■ Aim of the exercise: According to the text about individual cups and the chalice in Lutheran churches, which congregation will introduce the use of the chalice during the summer?

======== Supplied text

After arising in this setting, during the twentieth century individual cups (now usually disposable plastic) have become very common in Lutheran churches. In fact the congregation where I grew up and the first two parishes that I have served as pastor have only had individual cups. This is surprising for several reasons. First, it is a practice that has its source in a completely foreign theology which does not confess the presence of the body and blood of Christ. Second, it is a new practice that deviates from two thousand years of catholic practice in the Church. Third, studies have shown that the chalice is not more prone to pass on illness because of the silver and gold of the chalice, the alcohol in the wine and the turning and wiping of the chalice. At the same time, the fact that the lip of every individual cup has already been handled by those preparing the Sacrament (not to mention the fact that the plastic cup does not have the same preventive qualities) is often overlooked when people consider the individual cup to be more hygienic.
In response to the request from congregation members, Good Shepherd , Marion, IL will introduce the use of the chalice during this summer. There are several reasons for this. First, it corresponds to our Lord’s own practice when He instituted the Sacrament and avoids the ironic situation in which the pastor says, “In the same way also He took the cup after supper,” when in fact there is no single cup present at the altar. Second, it corresponds to the catholic practice of the Church which has used a common cup for two thousand years. Third, while the Sacrament is far more than a symbol, the use of a common cup does effectively convey the unity created by the body and blood of Christ in the Sacrament. It is an important part of the ceremony of the liturgy – the movements by the pastor, the way the communion ware is handled, the vestments, paraments, candles, etc. The ceremony of the liturgy adorns the Means of Grace and sets them before us. The use of a single cup communicates the truth of God’s Word that the Sacrament joins us together. It is the Sacrament of unity.

================
======== Raw data

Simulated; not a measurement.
{"formula": "Ti2Ga3", "space_group": "P4/m", "property": "surface energy and work function", "of": {"face": "(1 2 1)", "termination": "Ti2Ga3, with Ti2Ga3 at 2.28 Å beneath it as cut"}, "method": {"name": "r²SCAN on a slab", "program": "dft", "known_error": "In our r²SCAN tests, work functions were 0.2 eV too low on average and up to 0.7 (37 faces of 16 crystals), and five elements' mean surface energies within 21% of measurement; compounds' are untested."}, "notes": ["The surface stress is rough: in our test on one face of a metal, it went from 0.8 to 1.9 N/m with the mesh and the thickness.", "The slab is bare and stoichiometric. A learned potential (PET-OMat) chose its cut and starting positions, from which r²SCAN relaxed it. A reconstruction may have been missed, and no other thickness was tried."], "caution": "The crystal's structure or ground state is in some doubt; see the notes after the results.", "values": {"surface_energy_J_per_m2": 1.5, "work_function_eV": 4.37, "tensile_surface_stress_averaged_over_directions_N_per_m": 2.0, "outer_atoms_move_out_from_slab_middle_A": {"Ti": -0.13, "Ga": {"least": 0.09, "greatest": 0.2}}}, "structure": {"cell": {"a": 6.238, "c": 3.979}, "sites": [["Ti", "4j", 0.1962, 0.3728, 0], ["Ga", "1a", 0, 0, 0], ["Ga", "1d", 0.5, 0.5, 0.5], ["Ga", "4k", 0.1042, 0.6826, 0.5]], "relaxed_in": "r²SCAN", "starting_structure": "a measured one from the Crystallography Open Database", "slab": {"atoms": 50, "thickness_A": 11.4, "surface_cell": {"a": 7.4, "b": 9.68, "gamma": 108.8}}}, "ground_state": {"method": "r²SCAN", "program": "dft", "energy_above_hull_meV_per_atom": 0, "magnetic_order": "none"}, "notes_on_the_results": {"notes": ["The cut breaks 26.6 Ti–Ga (2.63 to 2.86 Å), 13.3 Ga–Ga (2.62 to 2.95 Å) and 4.4 Ti–Ti (2.90 to 2.92 Å) bonds per nm², for the two new faces together.", "The remaining notes are on the crystal's structure and ground state.", "Learned potentials relaxed some other structures of this formula and put them higher, and DFT didn't calculate them, so one may still be lower."]}, "run_times": {"this_property": ["The learned potential PET-OMat, first guess at the structure, which DFT may not use (10 atoms): 9 s on 4 vCPUs (Intel Xeon).", "The learned potential PET-OMat, screening and relaxations of candidate slabs, 3 runs (at most 112 atoms): from 52 s (1 face) to 3.3 min (14 faces) on 16 vCPUs (AMD EPYC), summing to 5.1 min.", "r²SCAN relaxation in a fixed cell, 5 runs (cell with vacuum): from 56 s (50 atoms, 20 k-points, 5 steps) to 2.4 min (60 atoms, 25 k-points, 6 steps) on 16 vCPUs, summing to 7.0 min.", "r²SCAN single point (50 atoms, 48 k-points, cell with vacuum): 5 s on one H100 GPU.", "r²SCAN single point, 4 runs: from 51 s (10 atoms, 1,470 k-points) to 2.5 min (30 atoms, 98 k-points, cell with vacuum) on 4 vCPUs (Intel Xeon), summing to 7.7 min.", "r²SCAN single point, 5 runs: from 33 s (10 atoms, 1,386 k-points) to 2.1 min (60 atoms, 49 k-points, cell with vacuum) on 16 vCPUs (AMD EPYC), summing to 6.1 min.", "Together these used 5.4 vCPU-hours and 5 s of an H100.", "These runs were for 5 cuts of its faces together."]}}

-8.586], [0.0, 5.666, -7.733], [3.146, 5.681, -7.727], [6.291, 2.555, -7.749], [3.145, 0.59, -7.688], [-0.0, 0.6, -7.677], [3.145, 7.642, -7.723], [3.145, 2.548, -7.728], [6.291, 7.629, -7.694], [3.145, 0.009, -5.894], [3.145, 8.306, -5.903], [3.146, 5.109, -5.909], [3.145, 3.215, -5.91], [0.0, 0.013, -5.89], [-0.0, 8.309, -5.89], [0.0, 5.102, -5.912], [-0.0, 3.21, -5.919], [1.573, 7.647, -4.994], [1.573, 5.681, -4.994], [1.573, 2.55, -4.994], [1.573, 0.584, -4.994], [4.718, 7.647, -4.994], [4.718, 5.681, -4.994], [4.718, 2.55, -4.994], [4.718, 0.584, -4.994], [4.718, 0.012, -3.178], [4.718, 8.314, -3.178], [4.718, 5.109, -3.178], [4.718, 3.217, -3.178], [1.573, 0.012, -3.178], [1.573, 8.314, -3.178], [1.573, 5.109, -3.178], [1.573, 3.217, -3.178], [3.145, 7.647, -2.27], [3.145, 5.681, -2.27], [3.145, 2.55, -2.27], [3.145, 0.584, -2.27], [0.0, 7.647, -2.27], [0.0, 5.681, -2.27], [0.0, 2.55, -2.27], [0.0, 0.584, -2.27], [0.0, 0.012, -0.454], [0.0, 8.314, -0.454], [0.0, 5.109, -0.454], [0.0, 3.217, -0.454], [3.145, 0.012, -0.454], [3.145, 8.314, -0.454], [3.145, 5.109, -0.454], [3.145, 3.217, -0.454], [4.718, 7.647, 0.454], [4.718, 5.681, 0.454], [4.718, 2.55, 0.454], [4.718, 0.584, 0.454], [1.573, 7.647, 0.454], [1.573, 5.681, 0.454], [1.573, 2.55, 0.454], [1.573, 0.584, 0.454], [1.573, 0.012, 2.27], [1.573, 8.314, 2.27], [1.573, 5.109, 2.27], [1.573, 3.217, 2.27], [4.718, 0.012, 2.27], [4.718, 8.314, 2.27], [4.718, 5.109, 2.27], [4.718, 3.217, 2.27], [0.0, 7.647, 3.178], [0.0, 5.681, 3.178], [0.0, 2.55, 3.178], [0.0, 0.584, 3.178], [3.145, 7.647, 3.178], [3.145, 5.681, 3.178], [3.145, 2.55, 3.178], [3.145, 0.584, 3.178], [3.145, 0.012, 4.994], [3.145, 8.314, 4.994], [3.145, 5.109, 4.994], [3.145, 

-0.42}, "agreement": "The slab's 5 methods with dispersion agree on the sign, and span 0.39 eV, or 108% of r²SCAN+rVV10's value."}, {"quantity": "reaction energy with its last product in the gas, from the layer and the gas apart", "eV": {"r²SCAN+rVV10": -0.24, "HSE06-D3(BJ)": -0.33, "optB88-vdW": -0.21, "rev-vdW-DF2": -0.03, "ωB97M-V": -0.3}, "agreement": "The slab's 5 methods with dispersion agree on the sign, and span 0.30 eV, or 125% of r²SCAN+rVV10's value."}], "states": [{"state": "the reaction's top", "energy_eV": 0.13, "lengths_Å": {"H103–Cl151": 1.44, "Mo148–O102": 1.93, "O102–H103": 1.36, "Mo148–Cl151": 2.84}, "height_of_its_Mo_above_the_undisturbed_layer's_highest_heavy_atom_Å": -1.5, "other_changes_among_the_surface's_own_bonds": "O69–H106 formed, and O79–H106 parted", "bonded_neighbours_Å": {"O102": "Al84 1.78, Mo148 1.93", "H103": "Cl151 1.44", "Mo148": "O150 1.68, O149 1.68, O102 1.93, Cl152 2.27, Cl151 2.84", "Cl151": "H103 1.44, Mo148 2.84"}, "bader_charges_e": {"O102": -1.33, "H103": 0.48, "Mo148": 2.56, "Cl151": -0.53}, "gap_eV": {"r²SCAN+rVV10": 2.66, "HSE06-D3(BJ)": 3.65}, "dipole_e_Å": -0.69}, {"state": "the products on the surface", "energy_eV": -0.36, "lengths_Å": {"H103–Cl151": 1.3, "Mo148–O102": 1.82, "O102–H103": 4.54, "Mo148–Cl151": 4.22}, "height_of_its_Mo_above_the_undisturbed_layer's_highest_heavy_atom_Å": -1.4, "other_changes_among_the_surface's_own_bonds": "O69–H106 formed, and O79–H106 parted", "bonded_neighbours_Å": {"O102": "Al84 1.76, Mo148 1.82", "H103": "Cl151 1.30", "Mo148": "O150 1.69, O149 1.70, O102 1.82, Cl152 2.26", "Cl151": "H103 1.30"}, "bader_charges_e": {"O102": -1.29, "H103": 0.37, "Mo148": 2.6, "Cl151": -0.39}, "gap_eV": {"r²SCAN+rVV10": 2.8, "HSE06-D3(BJ)": 3.79}, "dipole_e_Å": -0.76}, {"state": "the surface without what leaves",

================

■ Response: Good Shepherd, Marion, IL